=== REQUIRED WORK ===
Your task is to copy the lines of the data below from the line holding "- tetragonal Sc5Ta2N5" through the line holding "(110)-oriented film, ≈9", inclusive, exactly and with nothing added.

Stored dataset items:
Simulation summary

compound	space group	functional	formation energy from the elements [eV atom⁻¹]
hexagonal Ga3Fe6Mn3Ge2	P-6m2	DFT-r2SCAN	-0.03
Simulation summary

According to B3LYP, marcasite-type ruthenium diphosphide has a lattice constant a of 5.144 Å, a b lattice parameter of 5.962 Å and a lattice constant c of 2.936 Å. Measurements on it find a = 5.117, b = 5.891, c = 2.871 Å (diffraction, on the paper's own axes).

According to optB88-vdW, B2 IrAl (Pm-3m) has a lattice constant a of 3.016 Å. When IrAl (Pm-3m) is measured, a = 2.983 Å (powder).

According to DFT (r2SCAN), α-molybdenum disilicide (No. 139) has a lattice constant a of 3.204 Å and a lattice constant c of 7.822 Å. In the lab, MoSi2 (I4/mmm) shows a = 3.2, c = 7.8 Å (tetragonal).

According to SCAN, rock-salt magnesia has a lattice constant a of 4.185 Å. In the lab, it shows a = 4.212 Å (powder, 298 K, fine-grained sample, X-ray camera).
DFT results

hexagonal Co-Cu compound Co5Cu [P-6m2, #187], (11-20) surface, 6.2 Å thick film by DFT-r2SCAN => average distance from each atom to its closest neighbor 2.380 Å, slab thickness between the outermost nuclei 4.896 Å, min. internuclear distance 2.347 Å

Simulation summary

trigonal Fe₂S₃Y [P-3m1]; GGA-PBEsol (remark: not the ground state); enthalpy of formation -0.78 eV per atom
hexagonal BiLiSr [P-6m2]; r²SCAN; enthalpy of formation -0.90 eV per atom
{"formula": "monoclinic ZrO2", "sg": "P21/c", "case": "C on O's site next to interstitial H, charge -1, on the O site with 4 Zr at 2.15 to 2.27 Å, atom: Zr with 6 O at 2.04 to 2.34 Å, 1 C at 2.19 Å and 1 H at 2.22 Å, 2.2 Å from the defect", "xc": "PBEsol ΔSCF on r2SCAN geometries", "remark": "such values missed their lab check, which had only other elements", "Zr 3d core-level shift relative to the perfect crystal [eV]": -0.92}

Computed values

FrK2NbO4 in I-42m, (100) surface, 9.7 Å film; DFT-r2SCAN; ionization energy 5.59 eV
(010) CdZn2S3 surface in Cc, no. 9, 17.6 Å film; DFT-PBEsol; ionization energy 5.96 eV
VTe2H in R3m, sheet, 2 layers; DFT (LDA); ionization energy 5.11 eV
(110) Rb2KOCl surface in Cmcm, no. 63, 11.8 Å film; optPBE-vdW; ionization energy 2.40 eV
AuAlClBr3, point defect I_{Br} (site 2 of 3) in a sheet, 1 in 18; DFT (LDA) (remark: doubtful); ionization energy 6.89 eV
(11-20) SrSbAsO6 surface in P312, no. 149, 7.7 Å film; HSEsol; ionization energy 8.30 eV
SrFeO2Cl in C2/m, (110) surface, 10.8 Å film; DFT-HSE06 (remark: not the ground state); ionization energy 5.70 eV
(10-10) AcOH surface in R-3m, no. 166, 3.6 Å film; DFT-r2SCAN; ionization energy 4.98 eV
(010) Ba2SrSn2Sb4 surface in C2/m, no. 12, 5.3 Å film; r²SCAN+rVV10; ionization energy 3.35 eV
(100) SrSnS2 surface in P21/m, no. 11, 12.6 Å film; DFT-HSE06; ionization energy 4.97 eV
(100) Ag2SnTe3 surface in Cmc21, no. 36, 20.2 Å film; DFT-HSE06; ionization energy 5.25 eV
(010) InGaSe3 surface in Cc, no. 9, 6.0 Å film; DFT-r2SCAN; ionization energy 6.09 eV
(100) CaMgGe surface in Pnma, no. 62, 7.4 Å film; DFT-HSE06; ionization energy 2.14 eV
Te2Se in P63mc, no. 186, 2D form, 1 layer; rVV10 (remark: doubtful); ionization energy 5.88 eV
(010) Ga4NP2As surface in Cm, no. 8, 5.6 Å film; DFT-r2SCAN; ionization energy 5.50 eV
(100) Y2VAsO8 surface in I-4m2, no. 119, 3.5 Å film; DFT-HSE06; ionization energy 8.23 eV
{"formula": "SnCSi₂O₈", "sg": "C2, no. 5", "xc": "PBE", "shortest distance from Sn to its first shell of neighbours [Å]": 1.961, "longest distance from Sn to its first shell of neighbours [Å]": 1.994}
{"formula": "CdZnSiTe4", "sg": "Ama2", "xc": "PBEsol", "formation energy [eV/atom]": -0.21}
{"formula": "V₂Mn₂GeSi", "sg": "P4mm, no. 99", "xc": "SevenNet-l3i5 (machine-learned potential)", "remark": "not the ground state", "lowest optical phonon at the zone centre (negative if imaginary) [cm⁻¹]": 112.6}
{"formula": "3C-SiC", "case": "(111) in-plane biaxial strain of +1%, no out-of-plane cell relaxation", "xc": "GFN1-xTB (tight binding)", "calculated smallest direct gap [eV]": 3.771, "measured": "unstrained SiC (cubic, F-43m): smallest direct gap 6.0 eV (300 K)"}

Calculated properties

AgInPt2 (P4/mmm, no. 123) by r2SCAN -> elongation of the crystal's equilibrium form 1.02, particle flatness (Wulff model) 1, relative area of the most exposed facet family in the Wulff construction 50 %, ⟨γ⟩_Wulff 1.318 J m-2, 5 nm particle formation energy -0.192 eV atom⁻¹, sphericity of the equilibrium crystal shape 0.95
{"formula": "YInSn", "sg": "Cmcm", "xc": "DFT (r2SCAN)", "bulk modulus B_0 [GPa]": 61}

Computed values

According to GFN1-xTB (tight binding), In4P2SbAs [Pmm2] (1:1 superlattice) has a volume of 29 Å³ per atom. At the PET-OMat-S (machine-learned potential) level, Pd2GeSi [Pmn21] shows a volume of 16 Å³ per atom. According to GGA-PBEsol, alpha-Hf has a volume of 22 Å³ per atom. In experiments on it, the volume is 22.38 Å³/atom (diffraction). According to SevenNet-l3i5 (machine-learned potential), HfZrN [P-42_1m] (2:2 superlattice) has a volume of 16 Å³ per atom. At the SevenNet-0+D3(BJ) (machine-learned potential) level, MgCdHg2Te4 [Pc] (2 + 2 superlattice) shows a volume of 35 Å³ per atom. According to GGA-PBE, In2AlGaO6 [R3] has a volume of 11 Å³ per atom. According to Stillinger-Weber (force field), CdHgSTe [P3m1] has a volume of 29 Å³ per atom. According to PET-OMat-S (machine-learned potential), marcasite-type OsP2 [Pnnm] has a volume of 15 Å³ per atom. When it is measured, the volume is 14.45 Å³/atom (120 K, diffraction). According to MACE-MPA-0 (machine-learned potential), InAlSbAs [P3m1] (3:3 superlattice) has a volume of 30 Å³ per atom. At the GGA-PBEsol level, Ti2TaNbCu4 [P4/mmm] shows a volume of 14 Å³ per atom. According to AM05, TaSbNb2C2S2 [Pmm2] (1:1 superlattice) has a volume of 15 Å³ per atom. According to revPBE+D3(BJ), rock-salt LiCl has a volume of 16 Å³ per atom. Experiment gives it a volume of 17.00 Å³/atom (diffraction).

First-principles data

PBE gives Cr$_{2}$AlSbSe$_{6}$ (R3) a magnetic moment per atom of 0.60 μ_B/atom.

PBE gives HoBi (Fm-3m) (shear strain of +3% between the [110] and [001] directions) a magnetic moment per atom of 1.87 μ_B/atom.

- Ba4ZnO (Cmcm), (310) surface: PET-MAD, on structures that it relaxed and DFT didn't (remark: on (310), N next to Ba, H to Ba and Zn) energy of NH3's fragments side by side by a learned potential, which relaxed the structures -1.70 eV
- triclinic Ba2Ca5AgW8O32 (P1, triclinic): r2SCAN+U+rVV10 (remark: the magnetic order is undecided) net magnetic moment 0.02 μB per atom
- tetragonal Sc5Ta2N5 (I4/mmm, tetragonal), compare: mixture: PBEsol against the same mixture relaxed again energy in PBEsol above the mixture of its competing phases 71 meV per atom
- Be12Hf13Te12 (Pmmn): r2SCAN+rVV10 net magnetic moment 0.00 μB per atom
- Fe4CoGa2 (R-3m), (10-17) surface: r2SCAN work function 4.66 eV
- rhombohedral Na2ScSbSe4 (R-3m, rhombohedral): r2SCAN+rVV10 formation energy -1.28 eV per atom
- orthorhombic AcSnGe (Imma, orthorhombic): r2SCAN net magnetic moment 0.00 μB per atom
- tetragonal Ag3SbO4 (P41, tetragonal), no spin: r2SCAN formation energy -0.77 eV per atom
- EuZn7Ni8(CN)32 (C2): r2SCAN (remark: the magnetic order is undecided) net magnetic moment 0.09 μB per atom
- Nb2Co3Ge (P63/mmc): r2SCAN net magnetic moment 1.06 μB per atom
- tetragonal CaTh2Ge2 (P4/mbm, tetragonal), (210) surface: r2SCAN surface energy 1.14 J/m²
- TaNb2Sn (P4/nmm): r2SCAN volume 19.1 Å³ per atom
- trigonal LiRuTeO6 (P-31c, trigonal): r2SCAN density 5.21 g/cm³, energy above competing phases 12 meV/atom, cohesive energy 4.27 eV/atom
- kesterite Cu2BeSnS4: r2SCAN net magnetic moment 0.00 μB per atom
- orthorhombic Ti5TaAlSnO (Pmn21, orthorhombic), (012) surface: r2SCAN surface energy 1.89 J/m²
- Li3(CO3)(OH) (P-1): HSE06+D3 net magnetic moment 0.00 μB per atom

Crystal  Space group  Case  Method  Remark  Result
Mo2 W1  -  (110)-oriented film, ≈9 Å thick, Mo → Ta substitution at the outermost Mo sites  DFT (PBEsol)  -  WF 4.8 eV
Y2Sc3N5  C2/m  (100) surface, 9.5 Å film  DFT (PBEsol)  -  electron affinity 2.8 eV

=== EXERCISE OUTPUT ===
- tetragonal Sc5Ta2N5 (I4/mmm, tetragonal), compare: mixture: PBEsol against the same mixture relaxed again energy in PBEsol above the mixture of its competing phases 71 meV per atom
- Be12Hf13Te12 (Pmmn): r2SCAN+rVV10 net magnetic moment 0.00 μB per atom
- Fe4CoGa2 (R-3m), (10-17) surface: r2SCAN work function 4.66 eV
- rhombohedral Na2ScSbSe4 (R-3m, rhombohedral): r2SCAN+rVV10 formation energy -1.28 eV per atom
- orthorhombic AcSnGe (Imma, orthorhombic): r2SCAN net magnetic moment 0.00 μB per atom
- tetragonal Ag3SbO4 (P41, tetragonal), no spin: r2SCAN formation energy -0.77 eV per atom
- EuZn7Ni8(CN)32 (C2): r2SCAN (remark: the magnetic order is undecided) net magnetic moment 0.09 μB per atom
- Nb2Co3Ge (P63/mmc): r2SCAN net magnetic moment 1.06 μB per atom
- tetragonal CaTh2Ge2 (P4/mbm, tetragonal), (210) surface: r2SCAN surface energy 1.14 J/m²
- TaNb2Sn (P4/nmm): r2SCAN volume 19.1 Å³ per atom
- trigonal LiRuTeO6 (P-31c, trigonal): r2SCAN density 5.21 g/cm³, energy above competing phases 12 meV/atom, cohesive energy 4.27 eV/atom
- kesterite Cu2BeSnS4: r2SCAN net magnetic moment 0.00 μB per atom
- orthorhombic Ti5TaAlSnO (Pmn21, orthorhombic), (012) surface: r2SCAN surface energy 1.89 J/m²
- Li3(CO3)(OH) (P-1): HSE06+D3 net magnetic moment 0.00 μB per atom

Crystal  Space group  Case  Method  Remark  Result
Mo2 W1  -  (110)-oriented film, ≈9 Å thick, Mo → Ta substitution at the outermost Mo sites  DFT (PBEsol)  -  WF 4.8 eV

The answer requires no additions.